◆ SELECTED EXTRACT ◆
"""
Can Rss have stage retry when one server is down?

YutingWang98 commented 1 year ago

Hi, I just found out my spark job got killed with this error:

Caused by: com.uber.rss.exceptions.RssException: Failed to get node data for zookeeper node: /spark_rss/{cluster}/default/nodes/{server_host_name}
      at com.uber.rss.metadata.ZooKeeperServiceRegistry.getServerInfo(ZooKeeperServiceRegistry.java:231)
      ...
      at java.util.concurrent.ForkJoinWorkerThread.run(ForkJoinWorkerThread.java:175)
  Caused by: org.apache.zookeeper.KeeperException$NoNodeException: KeeperErrorCode = NoNode for /spark_rss/{cluster}/default/nodes/{server_host_name}
      at org.apache.zookeeper.KeeperException.create(KeeperException.java:111)
      ...
      at com.uber.rss.metadata.ZooKeeperServiceRegistry.getServerInfo(ZooKeeperServiceRegistry.java:228)

I then checked the zookeeper and didn't see this {server_host_name} registered there. So I suspect that it was already removed from zk due to some internal issues with the node, but was picked up by Rss before this happend. When Rss tried to connect, it was no longer on zk, and caused 'NoNodeException'. It retried and failed for 4 times, so then killed the job.
"""
◆ PROBLEM ◆
In the forum thread about Rss stage retry, how many times did the job retry and fail before it was killed?

◆ DATA RECORDS ◆
"""
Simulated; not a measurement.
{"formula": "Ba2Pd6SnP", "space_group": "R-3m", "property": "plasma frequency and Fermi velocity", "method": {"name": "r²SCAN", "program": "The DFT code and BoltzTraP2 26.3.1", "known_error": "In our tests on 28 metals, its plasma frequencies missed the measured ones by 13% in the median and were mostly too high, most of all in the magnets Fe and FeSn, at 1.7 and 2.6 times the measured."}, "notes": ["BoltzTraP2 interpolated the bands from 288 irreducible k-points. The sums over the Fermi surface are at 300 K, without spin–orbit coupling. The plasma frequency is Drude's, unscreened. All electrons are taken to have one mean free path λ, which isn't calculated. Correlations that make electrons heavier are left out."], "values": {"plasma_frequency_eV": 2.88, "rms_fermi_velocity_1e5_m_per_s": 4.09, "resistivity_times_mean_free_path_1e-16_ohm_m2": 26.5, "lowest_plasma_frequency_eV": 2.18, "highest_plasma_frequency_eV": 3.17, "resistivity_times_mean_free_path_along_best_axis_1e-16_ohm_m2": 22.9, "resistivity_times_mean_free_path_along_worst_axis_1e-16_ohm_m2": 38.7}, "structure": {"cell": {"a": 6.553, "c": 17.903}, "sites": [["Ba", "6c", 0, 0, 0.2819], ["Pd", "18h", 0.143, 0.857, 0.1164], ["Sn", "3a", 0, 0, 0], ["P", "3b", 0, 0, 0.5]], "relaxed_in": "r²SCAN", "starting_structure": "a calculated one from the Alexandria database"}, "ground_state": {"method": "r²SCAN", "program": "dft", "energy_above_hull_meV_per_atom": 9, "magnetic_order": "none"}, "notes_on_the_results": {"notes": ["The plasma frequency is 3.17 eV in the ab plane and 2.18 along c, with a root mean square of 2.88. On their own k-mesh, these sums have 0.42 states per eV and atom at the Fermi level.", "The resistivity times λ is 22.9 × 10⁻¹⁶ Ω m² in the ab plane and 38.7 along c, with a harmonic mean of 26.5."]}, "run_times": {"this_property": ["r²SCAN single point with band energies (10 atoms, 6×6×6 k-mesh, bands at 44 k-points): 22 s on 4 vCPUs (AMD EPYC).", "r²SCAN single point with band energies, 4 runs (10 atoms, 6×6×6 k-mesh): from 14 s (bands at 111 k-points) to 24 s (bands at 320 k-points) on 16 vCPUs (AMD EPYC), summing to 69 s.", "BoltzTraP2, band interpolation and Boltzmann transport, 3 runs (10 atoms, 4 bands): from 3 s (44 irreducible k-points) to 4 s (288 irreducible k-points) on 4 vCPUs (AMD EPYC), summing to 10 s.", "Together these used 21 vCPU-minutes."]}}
"""
"""
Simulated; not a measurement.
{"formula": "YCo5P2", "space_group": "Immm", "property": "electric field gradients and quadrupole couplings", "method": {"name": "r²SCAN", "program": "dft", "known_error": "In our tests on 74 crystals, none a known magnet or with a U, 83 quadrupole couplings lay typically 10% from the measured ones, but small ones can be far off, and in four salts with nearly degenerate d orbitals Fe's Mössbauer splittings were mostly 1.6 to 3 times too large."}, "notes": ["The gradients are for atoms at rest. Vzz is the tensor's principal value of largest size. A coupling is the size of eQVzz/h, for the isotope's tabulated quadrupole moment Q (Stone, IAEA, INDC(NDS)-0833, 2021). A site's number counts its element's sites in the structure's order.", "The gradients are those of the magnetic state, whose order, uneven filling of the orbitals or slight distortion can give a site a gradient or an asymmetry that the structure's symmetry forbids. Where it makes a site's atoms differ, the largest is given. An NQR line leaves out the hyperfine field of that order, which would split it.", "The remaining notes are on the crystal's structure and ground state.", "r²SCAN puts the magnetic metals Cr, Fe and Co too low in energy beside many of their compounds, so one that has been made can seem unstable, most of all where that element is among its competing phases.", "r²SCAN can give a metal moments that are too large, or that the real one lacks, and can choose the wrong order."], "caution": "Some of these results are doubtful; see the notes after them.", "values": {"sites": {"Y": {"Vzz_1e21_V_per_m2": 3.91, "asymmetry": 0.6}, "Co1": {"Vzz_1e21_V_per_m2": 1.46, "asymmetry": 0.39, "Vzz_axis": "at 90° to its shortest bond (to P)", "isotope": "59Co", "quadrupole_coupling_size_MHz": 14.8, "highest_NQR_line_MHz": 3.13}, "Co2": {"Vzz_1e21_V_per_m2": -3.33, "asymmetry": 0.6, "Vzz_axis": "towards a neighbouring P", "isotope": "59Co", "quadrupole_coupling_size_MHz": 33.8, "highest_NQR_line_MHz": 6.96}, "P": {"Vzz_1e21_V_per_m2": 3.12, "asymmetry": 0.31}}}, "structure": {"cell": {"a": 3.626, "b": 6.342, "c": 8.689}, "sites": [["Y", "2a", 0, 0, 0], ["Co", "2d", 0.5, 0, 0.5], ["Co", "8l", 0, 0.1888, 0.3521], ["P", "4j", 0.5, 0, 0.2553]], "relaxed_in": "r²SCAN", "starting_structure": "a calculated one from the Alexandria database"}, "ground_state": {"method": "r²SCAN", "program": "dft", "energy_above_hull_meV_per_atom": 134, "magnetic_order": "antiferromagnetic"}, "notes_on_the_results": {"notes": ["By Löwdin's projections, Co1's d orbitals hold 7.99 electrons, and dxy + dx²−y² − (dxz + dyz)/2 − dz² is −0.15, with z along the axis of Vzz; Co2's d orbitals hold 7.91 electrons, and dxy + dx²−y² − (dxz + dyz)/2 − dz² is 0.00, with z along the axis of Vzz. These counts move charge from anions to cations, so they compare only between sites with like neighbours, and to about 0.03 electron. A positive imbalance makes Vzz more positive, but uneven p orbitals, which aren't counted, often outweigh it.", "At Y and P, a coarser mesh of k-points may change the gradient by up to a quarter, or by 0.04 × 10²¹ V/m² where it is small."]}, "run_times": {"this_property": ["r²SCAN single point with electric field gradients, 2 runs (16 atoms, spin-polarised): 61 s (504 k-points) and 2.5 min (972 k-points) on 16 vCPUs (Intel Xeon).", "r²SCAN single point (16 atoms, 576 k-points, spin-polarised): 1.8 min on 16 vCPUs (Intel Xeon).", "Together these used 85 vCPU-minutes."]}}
"""
"""
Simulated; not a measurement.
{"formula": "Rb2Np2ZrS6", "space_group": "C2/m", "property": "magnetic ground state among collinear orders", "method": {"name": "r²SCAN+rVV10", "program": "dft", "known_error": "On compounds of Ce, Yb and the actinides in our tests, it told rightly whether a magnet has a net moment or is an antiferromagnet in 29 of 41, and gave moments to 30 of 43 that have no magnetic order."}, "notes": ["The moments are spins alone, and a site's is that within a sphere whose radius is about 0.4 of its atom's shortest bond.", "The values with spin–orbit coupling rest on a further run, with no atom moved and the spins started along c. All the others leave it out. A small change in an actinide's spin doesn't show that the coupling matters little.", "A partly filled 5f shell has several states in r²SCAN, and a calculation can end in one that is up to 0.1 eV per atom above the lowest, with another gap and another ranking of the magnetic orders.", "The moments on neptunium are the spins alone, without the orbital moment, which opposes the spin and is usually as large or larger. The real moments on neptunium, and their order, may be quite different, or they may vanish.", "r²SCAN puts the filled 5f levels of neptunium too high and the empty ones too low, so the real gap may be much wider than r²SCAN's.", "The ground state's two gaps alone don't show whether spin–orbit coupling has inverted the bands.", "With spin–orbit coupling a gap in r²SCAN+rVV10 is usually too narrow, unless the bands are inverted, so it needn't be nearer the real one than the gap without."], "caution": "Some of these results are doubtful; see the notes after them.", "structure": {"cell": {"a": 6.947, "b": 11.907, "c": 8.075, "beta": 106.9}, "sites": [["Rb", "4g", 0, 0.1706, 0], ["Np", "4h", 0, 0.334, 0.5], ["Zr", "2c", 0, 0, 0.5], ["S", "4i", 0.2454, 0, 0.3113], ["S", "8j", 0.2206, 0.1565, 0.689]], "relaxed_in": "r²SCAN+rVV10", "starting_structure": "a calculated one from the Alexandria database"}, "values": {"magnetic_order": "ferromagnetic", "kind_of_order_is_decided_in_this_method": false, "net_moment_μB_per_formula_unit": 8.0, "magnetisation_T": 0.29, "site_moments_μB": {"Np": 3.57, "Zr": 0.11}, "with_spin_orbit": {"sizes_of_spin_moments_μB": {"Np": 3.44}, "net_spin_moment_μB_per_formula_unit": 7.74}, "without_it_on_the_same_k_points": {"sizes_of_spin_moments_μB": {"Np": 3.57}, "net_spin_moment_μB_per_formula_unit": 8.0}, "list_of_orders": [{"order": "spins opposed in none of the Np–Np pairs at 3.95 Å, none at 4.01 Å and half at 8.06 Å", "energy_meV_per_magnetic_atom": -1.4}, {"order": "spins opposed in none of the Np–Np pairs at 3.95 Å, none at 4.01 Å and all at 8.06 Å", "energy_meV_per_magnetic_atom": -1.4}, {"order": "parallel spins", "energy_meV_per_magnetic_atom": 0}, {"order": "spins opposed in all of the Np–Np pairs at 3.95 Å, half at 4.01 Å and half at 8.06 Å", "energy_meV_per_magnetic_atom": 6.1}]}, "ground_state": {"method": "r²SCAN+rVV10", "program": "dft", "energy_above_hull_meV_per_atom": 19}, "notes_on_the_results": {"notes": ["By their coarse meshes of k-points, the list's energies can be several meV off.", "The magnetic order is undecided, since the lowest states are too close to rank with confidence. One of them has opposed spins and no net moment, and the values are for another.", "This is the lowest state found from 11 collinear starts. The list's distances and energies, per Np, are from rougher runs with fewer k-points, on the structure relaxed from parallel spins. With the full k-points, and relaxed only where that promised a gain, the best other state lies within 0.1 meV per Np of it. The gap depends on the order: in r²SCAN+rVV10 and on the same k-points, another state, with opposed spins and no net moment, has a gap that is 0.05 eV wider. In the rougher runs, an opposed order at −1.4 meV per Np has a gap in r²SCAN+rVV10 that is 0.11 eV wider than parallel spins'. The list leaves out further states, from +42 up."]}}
"""
◆ RESULT OF THIS EXERCISE ◆
Four times.